We report the first robust evidence for the rotational kinematic Sunyaev-Zel'dovich (rkSZ) effect, produced by the Thomson scattering of cosmic microwave background (CMB) photons off rotating intracluster gas. By combining CMB intensity and polarization measurements from the $\it{Planck}$ satellite with spectroscopic member-galaxy redshifts from the Sloan Digital Sky Survey in a sample of 25 X-ray cross-matched, low-redshift ($0.02< z< 0.09)$, massive ($10^{13.9}\lesssim M_{\rm 500c}/M_\odot \lesssim 10^{14.6}$) galaxy clusters, we detect a dipolar rkSZ signature aligned with the estimated rotation direction of each cluster, ruling out a chance fluctuation at 99.98% confidence (3.6$σ$). The significance of this measurement is enhanced by several new methodological improvements for isolating the rkSZ signal from primary CMB fluctuations and noise. The amplitude and shape of the signal are qualitatively consistent with predictions from state-of-the-art hydrodynamical simulations. These results establish a new tool with which to probe the dynamical state of galaxy clusters using CMB data.

Figures (15)

• Figure 1: Top: oriented and weighted stack of filtered and cleaned Planck CMB temperature data on 25 galaxy clusters. The cutouts are rescaled in units of $R_{\rm 500c}$ and aligned with the estimated cluster rotation direction, with the right side ($x \geq 0$) rotating towards the observer, as indicated by the white arrow. A dipole signal is clearly visible along the expected rotation direction. Bottom: significance of the dipole estimated from the oriented stack (red line) compared with the noise distribution obtained by repeating the weighted stack 30,000 times at random locations. The measured dipole amplitude exceeds 99.98% of the random realizations, indicating strong evidence ($3.6\sigma$) of cluster rotation. The black dashed line shows the best-fit Gaussian to the noise.

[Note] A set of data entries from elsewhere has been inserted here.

DFT results

1. amorphous InZnO_x (In/Zn = 1/3), O atom (bonded to 1 In and 2 Zn; 3.25 Å from the defect) at an O vacancy holding one H (charge +1; as H on metal; the missing O was bonded to 2 In and 2 Zn; nearest metals Zn at 1.8 Å, In at 2.2 Å, In at 2.4 Å, Zn at 2.6 Å and Zn at 3.0 Å): r²SCAN (remark: such values missed their lab check; a learned potential made the glass) quadrupole coupling C_Q of ¹⁷O 3.40 MHz, field-gradient asymmetry η 0.42
2. gaseous TaMeCl⁻, triplet, anion of: chloro(methyl)tantalum: B2GP-PLYP-D3(BJ)//ωB97X-D3(BJ) (remark: the singlet is spin-contaminated, so the true gap is probably about twice this; a ground state's spin is unsure) electronic energy of the singlet relative to the triplet 0.22 eV
3. amorphous mixed oxide of indium, gallium and zinc in the atomic proportions 10:1:1, In atom (neighbours O at 2.09, 2.11, 2.19 and 2.24 Å; H at 1.85 Å; nearest metal In at 3.25 Å; 1.85 Å from the defect) at an O vacancy holding one H (charge +1; as H on metal; the missing O was bonded to 4 In; nearest metals In at 2.2 Å, In at 2.2 Å, In at 2.5 Å, In at 3.1 Å and Zn at 3.4 Å): HSE06 ΔSCF on r2SCAN geometries (remark: not checked against measurements; a learned potential made the glass; without the cell's charged background, about 0.2 eV higher per unit of positive charge) core-level In 3d binding-energy shift (relative to its element's mean in the defect-free film) 0.22 eV
4. anatase TiO2 [I41/amd], Si on Ti's site: HSE06 (remark: this charge state isn't settled) distance from the Si atom to its nearest neighbour, O (charge +4) 1.62 Å, displacement of the Si atom from the lattice site (charge +4) 0.58 Å, distance from the Si atom to its nearest neighbour, O (charge +3) 1.64 Å, displacement of the Si atom from the lattice site (charge +3) 0.57 Å, distance from the Si atom to its nearest neighbour, O (charge +2) 1.65 Å, displacement of the Si atom from the lattice site (charge +2) 0.45 Å
5. gaseous Ni(C2H4), name: (ethylene)nickel: ωB97M-V//ωB97X-D3(BJ) (remark: not checked against measurements; more diffuse functions might bind the anion more) adiabatic electron affinity 0.13 eV, anion vertical detachment energy 0.11 eV
6. (312) twin boundary in rutile SnO2: r²SCAN (remark: not checked against measurements; a lower structure may exist; may depend on the cell's size) work of separation 2.00 J/m²
7. a rearranged form of fluorinated β-Ga2O3(010), with terminal F and bridging F, after replacing 0.7 O per nm² by 2 F each, 1.37 nm² cell: HSE06//r2SCAN+rVV10 highest occupied level of the slab's upper half (relative to vacuum) -10.39 eV, lowest unoccupied level of the slab's upper half (relative to vacuum) -5.77 eV
8. intermediate in the aqueous cleavage of the Si-O bond of Si(CH3)(OH)2-OSiH3 (a cluster model of a low-k organosilicate) by NH3, 3 further explicit waters, etchant at 1 mol/L, associative path; at this point: adduct: ωB97M-V/SMD//B3LYP-D4 Si-O Wiberg bond order (bond to the leaving group) 0.56, intrinsic atomic orbital charge on the central Si 1.75 e, intrinsic atomic orbital charge on the leaving O -1.02 e, Si-N Wiberg bond order (new bond) 0.39
9. amorphous InGaZnO4 (cooled at 3 K/ps), In atom (neighbours O at 2.06, 2.11, 2.21, 2.30, 2.33 and 2.34 Å; nearest metal Ga at 3.10 Å; 2.89 Å from the defect) at interstitial H (charge 0; as H on metal; nearest metals Zn at 1.7 Å, Ga at 2.1 Å, Ga at 2.6 Å, In at 2.9 Å and In at 3.3 Å): LAK on r2SCAN geometries (remark: a learned potential made the glass; the structure isn't a minimum in HSE06; this form is never the stable one in HSE06) net s spin on the atom (in its PAW sphere) -0.002 electrons, net p spin on the atom (in its PAW sphere) -0.002 electrons, net d spin on the atom (in its PAW sphere) -0.001 electrons
10. HBr-mediated Al–N bond scission in the AlN model cluster Al(OH)2(H2O)-NHAl(OH)2(H2O) in water, alternative to the lowest reaction path found, bond from metal to entering group formed first, 3 extra explicit waters, c(etchant) = 1 mol/L, etchant fragments already together: LC-ωPBE-D3(BJ)/SMD//B3LYP-D4 (remark: this method missed its lab check; the metal has fewer neighbors than in many solids, so may react far more easily than its film; the metal may hold too few waters; ωB97M-V's barriers on metals are below measured ones; forms with a further bridge, which can be much lower, were left out) Gibbs energy barrier at 25 °C (largest rise from the reactants or any minimum reached first) 77.4 kJ/mol
11. substrate-free HfO2 film 12 cation layers thick, cut parallel to the (100) plane of the monoclinic P21/c crystal, bare surfaces: PBEsol on r2SCAN+rVV10 geometries (remark: not checked against measurements) surface energy (mean of both faces) 1.81 J/m2, energy relative to the bulk monoclinic (P21/c) phase 256.7 meV per cation, magnitude of the difference between its faces' vacuum levels 0.00 eV
12. O vacancy adjacent to the Si(001)/SiO2 interface in model 3, 0.3 Å into Si from interface 1, 2-fold Si-coordinated site: TASK (remark: one site in one model; shallow levels aren't counted) stable charge across the gap of Si 0.00 e
13. pristine NiSi(010) in the Pnma setting with b as the smallest lattice parameter, F atom (in CF; bonded to C) of reacted CF2 (split into CF (on Ni and Si) and F (on Si)), θ = 0.89 nm⁻²: r2SCAN ΔSCF on r2SCAN+rVV10 geometries (remark: not checked against measurements; the thin slab distorts; the surface is metastable, as it has a lower form; other products may be lower) core-level F 1s binding-energy shift (relative to F bonded to C in gaseous CF2, after adding the adsorbate-free surface's work function) -5.71 eV, initial-state part of the F 1s shift (relative to F bonded to C in gaseous CF2, after adding the adsorbate-free surface's work function) -1.92 eV, final-state (screening) part of the F 1s shift (relative to F bonded to C in gaseous CF2, after adding the adsorbate-free surface's work function) -3.79 eV
14. a (001) superlattice of rock-salt MgO and BeO, 7 and 1 cation planes in turn, stress-free, space group Pmc21, pseudocubic axes a ≤ b: LDA (remark: the same calculation in r2SCAN+rVV10 missed its lab check; functionals give different space groups) soft-mode frequency along a 406 cm-1, soft-mode frequency along b 402 cm-1, soft-mode frequency along c 287 cm-1, soft-mode share of the ionic permittivity along a 0.66, soft-mode share of the ionic permittivity along b 0.66, soft-mode share of the ionic permittivity along c 0.51
15. the aqueous cleavage of the Si-H bond of Si(OH)2F-H by HF2⁻, 3 further explicit waters, etchant at 1 mol/L, associative path: ωB97M-V/SMD//B3LYP-D4 (remark: this method missed its lab check) gas-phase electronic part of the Gibbs energy barrier at 25 °C -57.0 kJ/mol, continuum solvation part of the Gibbs energy barrier at 25 °C 50.4 kJ/mol, zero-point part of the Gibbs energy barrier at 25 °C 7.0 kJ/mol, thermal enthalpy part of the Gibbs energy barrier at 25 °C -2.5 kJ/mol, entropic (-TΔS) part of the Gibbs energy barrier at 25 °C 56.4 kJ/mol
16. silicon-rich hydrogenated amorphous silicon nitride (SiN:H) with 13% H (modelled as Si52N56H16), reaction Si-N + H2 → Si-H + H-N of one molecule with one Si-N bond, at one 1.79 Å bond picked for a low transition state, with the attacked Si bonded to 2 N and 2 Si, and the leaving N to 3 Si at angles of 112° and 115° to the bond: rev-vdW-DF2 on r2SCAN+rVV10 geometries (remark: barely checked against measurements; the glass is a bond-switching model; probably about 0.2 eV too low, to judge by coupled cluster on molecules; the attacked bond doesn't fully break) transition-state energy (relative to the free gas and the empty glass) 1.35 eV, activation barrier (from the molecule's lowest state beside the bond) 1.07 eV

• Figure 2: Azimuthally-averaged rkSZ profile derived from our weighted stack of 25 clusters. The red curve shows a theoretical prediction based on a solid-body rotation model and the Battaglia Battaglia:2016xbi electron number density profile. We find significant evidence for a non-zero amplitude, $A_{\rm rkSZ}=1.05\pm 0.32$. Note that the data points are highly correlated.
• Figure 3: Masks and main CMB maps used in this work. The top-left panel shows the preprocessing mask used for inpainting the multi-frequency maps prior to component separation. It is constructed from the union of a Galactic plane mask and the Planck LFI and HFI point-source masks. The top right panel shows the analysis mask, defined as the union of the inpainting mask and the Planck polarization confidence mask, and subsequently apodized with a 30-arcminute NaMaster C2 apodization. The red shaded region indicates the subset of the SDSS footprint from which our cluster catalog is drawn. We use the union of this footprint and the analysis mask when performing random stacks when determining the significance of our measurements. The bottom-left shows the full-sky tSZ-deprojected blackbody temperature NILC map constructed from multi-frequency Planck intensity measurements with pyilc. The bottom-right panel shows the E-mode-cleaned tSZ-deprojected blackbody temperature NILC map, $\tilde{T}$, which we use for our fiducial analysis. As discussed in the text, the $\tilde{T}$ map is constructed from maps that have already been masked to ensure numerical stability in the spherical-harmonic transforms.
• Figure 4: Left: properties of the 13 cosine needlets used in our NILC maps, showing each filter's peak multipole, real-space smoothing scale, and excluded Planck channels. Right: harmonic-space needlet filters $h^{(I)}_\ell$ used in this work.
• Figure 5: Left: ratio of the power spectrum of the E-mode-subtracted NILC blackbody temperature map, $\tilde{T}$, to that of the raw NILC $T$ map. A cosmic-variance-limited E-mode survey could achieve significantly better variance reduction (black curve). Right: harmonic-space filter applied to remove large- and small-scale modes prior to oriented stacking.